WHAT YOU SHOULD DO: Your answer should be the records, restated word for word.

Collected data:
{"formula": "Sn3SiO8", "sg": "Cmmm", "case": "+3% uniaxial strain along [001]", "xc": "DFT-PBEsol", "calculated minimum direct band gap [eV]": 0.685}
{"formula": "In3SbAs2", "sg": "P3m1", "xc": "PBE0", "remark": "doubtful: differences from other cells or methods may come from unequal k-meshes, smearings or other settings", "calculated minimum direct band gap [eV]": 0.640}
{"formula": "rock-salt PbS", "sg": "Fm-3m", "xc": "DFT (LDA)", "remark": "doubtful: the gap is so narrow that the bands may be crossed or inverted", "calculated minimum direct band gap [eV]": 0.077, "experiment": "smallest direct gap = 0.41 eV (rocksalt, 300 K)"}
{"formula": "Ti2LaKO6", "sg": "I-42m, tetragonal", "xc": "hybrid DFT (HSE06)", "calculated minimum direct band gap [eV]": 3.405}
{"formula": "GaAlBN3", "sg": "P3m1", "xc": "AM05", "calculated minimum direct band gap [eV]": 3.398}
{"formula": "niobia (Nb2O5)", "sg": "P21/m, monoclinic", "case": "under uniaxial strain of -2.4% in the [100] direction", "xc": "DFT (LDA)", "calculated minimum direct band gap [eV]": 2.787, "experiment": "unstrained Nb2O5 (orthorhombic, Pbam): band gap = 3.5 eV"}
{"formula": "AlYLa2O6", "sg": "C2/m, monoclinic", "xc": "DFT-PBEsol", "calculated minimum direct band gap [eV]": 4.138}
{"formula": "Cd2MgSe3", "sg": "P21, monoclinic", "case": "under uniaxial strain of +0.5% in the [010] direction", "xc": "HSE03", "calculated minimum direct band gap [eV]": 1.988}
{"formula": "CsCl-type thallous iodide", "sg": "Pm-3m, cubic", "xc": "r2SCAN+rVV10", "calculated minimum direct band gap [eV]": 2.361, "experiment": "TlI (Cmcm): band gap = 2.79 eV"}
{"formula": "ZrSi2N4", "sg": "R3m, rhombohedral", "case": "+1.2% isotropic strain within the (0001) plane", "xc": "HSE06@PBE", "calculated minimum direct band gap [eV]": 3.340}
{"formula": "SnGe3S2Se2", "sg": "Imm2, orthorhombic", "case": "at a pressure of 0.5 GPa", "xc": "DFT-PBE", "calculated minimum direct band gap [eV]": 0.361}
{"formula": "GaInSSe", "sg": "P-3m1, trigonal", "xc": "HSE06@PBE", "calculated minimum direct band gap [eV]": 1.346}
{"formula": "4H-CdI2", "sg": "P63mc", "xc": "PBEsol+D3", "calculated minimum direct band gap [eV]": 2.320, "experiment": "smallest direct gap = 3.8 eV (at an unstated temperature, by optical reflectivity, on a single crystal)"}
{"formula": "platinum(IV) selenide (PtSe2)", "case": "two-dimensional crystal, +2% in-plane uniaxial strain perpendicular to the shortest lattice vector", "xc": "GFN1-xTB (tight binding)", "calculated minimum direct band gap [eV]": 1.188}
{"formula": "BaSrO2", "sg": "P4/mmm", "xc": "GW (G0W0 from LDA)", "calculated minimum direct band gap [eV]": 4.065}
{"formula": "Ta2LiAgO6", "sg": "Cmmm, orthorhombic", "case": "at a pressure of 6 GPa", "xc": "vdW-DF", "calculated minimum direct band gap [eV]": 1.546}
{"formula": "HfSiC2", "sg": "R3m, rhombohedral", "case": "+2.25% equibiaxial strain in (0001), other strain components zero", "xc": "DFT-PBE", "calculated minimum direct band gap [eV]": 1.340}
{"formula": "Ag2O3", "sg": "Fdd2", "case": "+2.4% uniaxial strain along [001]", "xc": "DFT-PBE", "calculated minimum direct band gap [eV]": 0.604}
{"formula": "tetragonal rutile stannic oxide", "xc": "PBE0", "calculated minimum direct band gap [eV]": 3.414, "experiment": "band gap = 3.7 eV (rutile)"}
{"formula": "MgZnO2", "sg": "P3m1", "xc": "GW (G0W0 from PBE)", "calculated minimum direct band gap [eV]": 3.403, "experiment": "MgZnO2 (alloy, P63mc): band gap = 4.5 eV (film)"}
{"formula": "Al4GeSiS10", "sg": "Pmn21, orthorhombic", "case": "+1.6% equibiaxial strain in (001), other strain components zero", "xc": "HSE06@PBE", "calculated minimum direct band gap [eV]": 2.956}
{"formula": "Ag3PO3", "sg": "R3c, rhombohedral", "case": "lattice fixed to that of Ag3AsO3", "xc": "HSE06@PBE", "calculated minimum direct band gap [eV]": 2.076}
{"formula": "Bi4NO4Br", "sg": "C2/m", "case": "on the lattice of Bi4NO4I", "xc": "DFT-PBEsol", "calculated minimum direct band gap [eV]": 0.511}
{"formula": "WZrO5", "sg": "Pm, monoclinic", "case": "+1% isotropic strain within the (001) plane", "xc": "DFT-PBEsol", "calculated minimum direct band gap [eV]": 0.895}
{"formula": "MoWS2Se2", "sg": "P3m1, trigonal", "case": "+2% equibiaxial strain in (0001), other strain components zero", "xc": "optB88-vdW", "remark": "doubtful: the gap is so narrow that the bands may be crossed or inverted", "calculated minimum direct band gap [eV]": 0.807, "experiment": "MoWS2Se2 (alloy, P63/mmc): optical gap = 1.74 eV (nanostructure, UV-Vis absorbance)"}
{"formula": "1T-TiS2", "sg": "P-3m1", "case": "-1% biaxial strain in the (0001) plane", "xc": "hybrid DFT (HSE06)", "remark": "doubtful: the step to a band edge, which was taken from another method's bands, may not hold here", "calculated minimum direct band gap [eV]": 1.043}
{"formula": "ordered Zr0.5Ti0.5O2", "sg": "P-4m2, tetragonal", "xc": "r2SCAN0", "calculated minimum direct band gap [eV]": 5.025, "experiment": "Zr0.5Ti0.5O2 (alloy, Pbcn): band gap = 3.65 eV (diffuse reflectance at room temperature)"}
{"formula": "GaYN2", "sg": "P3m1", "xc": "PBE0", "calculated minimum direct band gap [eV]": 2.724}
{"formula": "SrBaHf2O6", "sg": "P4/mmm", "xc": "DFT (r2SCAN)", "calculated minimum direct band gap [eV]": 4.559}
{"formula": "A-lanthanum(III) oxide", "case": "-1.6% isotropic strain within the (0001) plane", "xc": "DFT-PBEsol", "calculated minimum direct band gap [eV]": 3.848, "experiment": "La2O3 (C-form, Ia-3): optical gap = 5.6 eV (film, onset of strong absorption, UV absorption edge)"}
{"formula": "Zn2Hg2S3Se", "sg": "P3m1, trigonal", "xc": "r2SCANh", "calculated minimum direct band gap [eV]": 0.702}
{"formula": "Na3Cl2Br", "sg": "P-6m2", "case": "+1.5% biaxial strain in the (0001) plane", "xc": "PBE+D3(BJ)", "calculated minimum direct band gap [eV]": 4.003}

RESULT OF THIS TASK:
{"formula": "Sn3SiO8", "sg": "Cmmm", "case": "+3% uniaxial strain along [001]", "xc": "DFT-PBEsol", "calculated minimum direct band gap [eV]": 0.685}
{"formula": "In3SbAs2", "sg": "P3m1", "xc": "PBE0", "remark": "doubtful: differences from other cells or methods may come from unequal k-meshes, smearings or other settings", "calculated minimum direct band gap [eV]": 0.640}
{"formula": "rock-salt PbS", "sg": "Fm-3m", "xc": "DFT (LDA)", "remark": "doubtful: the gap is so narrow that the bands may be crossed or inverted", "calculated minimum direct band gap [eV]": 0.077, "experiment": "smallest direct gap = 0.41 eV (rocksalt, 300 K)"}
{"formula": "Ti2LaKO6", "sg": "I-42m, tetragonal", "xc": "hybrid DFT (HSE06)", "calculated minimum direct band gap [eV]": 3.405}
{"formula": "GaAlBN3", "sg": "P3m1", "xc": "AM05", "calculated minimum direct band gap [eV]": 3.398}
{"formula": "niobia (Nb2O5)", "sg": "P21/m, monoclinic", "case": "under uniaxial strain of -2.4% in the [100] direction", "xc": "DFT (LDA)", "calculated minimum direct band gap [eV]": 2.787, "experiment": "unstrained Nb2O5 (orthorhombic, Pbam): band gap = 3.5 eV"}
{"formula": "AlYLa2O6", "sg": "C2/m, monoclinic", "xc": "DFT-PBEsol", "calculated minimum direct band gap [eV]": 4.138}
{"formula": "Cd2MgSe3", "sg": "P21, monoclinic", "case": "under uniaxial strain of +0.5% in the [010] direction", "xc": "HSE03", "calculated minimum direct band gap [eV]": 1.988}
{"formula": "CsCl-type thallous iodide", "sg": "Pm-3m, cubic", "xc": "r2SCAN+rVV10", "calculated minimum direct band gap [eV]": 2.361, "experiment": "TlI (Cmcm): band gap = 2.79 eV"}
{"formula": "ZrSi2N4", "sg": "R3m, rhombohedral", "case": "+1.2% isotropic strain within the (0001) plane", "xc": "HSE06@PBE", "calculated minimum direct band gap [eV]": 3.340}
{"formula": "SnGe3S2Se2", "sg": "Imm2, orthorhombic", "case": "at a pressure of 0.5 GPa", "xc": "DFT-PBE", "calculated minimum direct band gap [eV]": 0.361}
{"formula": "GaInSSe", "sg": "P-3m1, trigonal", "xc": "HSE06@PBE", "calculated minimum direct band gap [eV]": 1.346}
{"formula": "4H-CdI2", "sg": "P63mc", "xc": "PBEsol+D3", "calculated minimum direct band gap [eV]": 2.320, "experiment": "smallest direct gap = 3.8 eV (at an unstated temperature, by optical reflectivity, on a single crystal)"}
{"formula": "platinum(IV) selenide (PtSe2)", "case": "two-dimensional crystal, +2% in-plane uniaxial strain perpendicular to the shortest lattice vector", "xc": "GFN1-xTB (tight binding)", "calculated minimum direct band gap [eV]": 1.188}
{"formula": "BaSrO2", "sg": "P4/mmm", "xc": "GW (G0W0 from LDA)", "calculated minimum direct band gap [eV]": 4.065}
{"formula": "Ta2LiAgO6", "sg": "Cmmm, orthorhombic", "case": "at a pressure of 6 GPa", "xc": "vdW-DF", "calculated minimum direct band gap [eV]": 1.546}
{"formula": "HfSiC2", "sg": "R3m, rhombohedral", "case": "+2.25% equibiaxial strain in (0001), other strain components zero", "xc": "DFT-PBE", "calculated minimum direct band gap [eV]": 1.340}
{"formula": "Ag2O3", "sg": "Fdd2", "case": "+2.4% uniaxial strain along [001]", "xc": "DFT-PBE", "calculated minimum direct band gap [eV]": 0.604}
{"formula": "tetragonal rutile stannic oxide", "xc": "PBE0", "calculated minimum direct band gap [eV]": 3.414, "experiment": "band gap = 3.7 eV (rutile)"}
{"formula": "MgZnO2", "sg": "P3m1", "xc": "GW (G0W0 from PBE)", "calculated minimum direct band gap [eV]": 3.403, "experiment": "MgZnO2 (alloy, P63mc): band gap = 4.5 eV (film)"}
{"formula": "Al4GeSiS10", "sg": "Pmn21, orthorhombic", "case": "+1.6% equibiaxial strain in (001), other strain components zero", "xc": "HSE06@PBE", "calculated minimum direct band gap [eV]": 2.956}
{"formula": "Ag3PO3", "sg": "R3c, rhombohedral", "case": "lattice fixed to that of Ag3AsO3", "xc": "HSE06@PBE", "calculated minimum direct band gap [eV]": 2.076}
{"formula": "Bi4NO4Br", "sg": "C2/m", "case": "on the lattice of Bi4NO4I", "xc": "DFT-PBEsol", "calculated minimum direct band gap [eV]": 0.511}
{"formula": "WZrO5", "sg": "Pm, monoclinic", "case": "+1% isotropic strain within the (001) plane", "xc": "DFT-PBEsol", "calculated minimum direct band gap [eV]": 0.895}
{"formula": "MoWS2Se2", "sg": "P3m1, trigonal", "case": "+2% equibiaxial strain in (0001), other strain components zero", "xc": "optB88-vdW", "remark": "doubtful: the gap is so narrow that the bands may be crossed or inverted", "calculated minimum direct band gap [eV]": 0.807, "experiment": "MoWS2Se2 (alloy, P63/mmc): optical gap = 1.74 eV (nanostructure, UV-Vis absorbance)"}
{"formula": "1T-TiS2", "sg": "P-3m1", "case": "-1% biaxial strain in the (0001) plane", "xc": "hybrid DFT (HSE06)", "remark": "doubtful: the step to a band edge, which was taken from another method's bands, may not hold here", "calculated minimum direct band gap [eV]": 1.043}
{"formula": "ordered Zr0.5Ti0.5O2", "sg": "P-4m2, tetragonal", "xc": "r2SCAN0", "calculated minimum direct band gap [eV]": 5.025, "experiment": "Zr0.5Ti0.5O2 (alloy, Pbcn): band gap = 3.65 eV (diffuse reflectance at room temperature)"}
{"formula": "GaYN2", "sg": "P3m1", "xc": "PBE0", "calculated minimum direct band gap [eV]": 2.724}
{"formula": "SrBaHf2O6", "sg": "P4/mmm", "xc": "DFT (r2SCAN)", "calculated minimum direct band gap [eV]": 4.559}
{"formula": "A-lanthanum(III) oxide", "case": "-1.6% isotropic strain within the (0001) plane", "xc": "DFT-PBEsol", "calculated minimum direct band gap [eV]": 3.848, "experiment": "La2O3 (C-form, Ia-3): optical gap = 5.6 eV (film, onset of strong absorption, UV absorption edge)"}
{"formula": "Zn2Hg2S3Se", "sg": "P3m1, trigonal", "xc": "r2SCANh", "calculated minimum direct band gap [eV]": 0.702}
{"formula": "Na3Cl2Br", "sg": "P-6m2", "case": "+1.5% biaxial strain in the (0001) plane", "xc": "PBE+D3(BJ)", "calculated minimum direct band gap [eV]": 4.003}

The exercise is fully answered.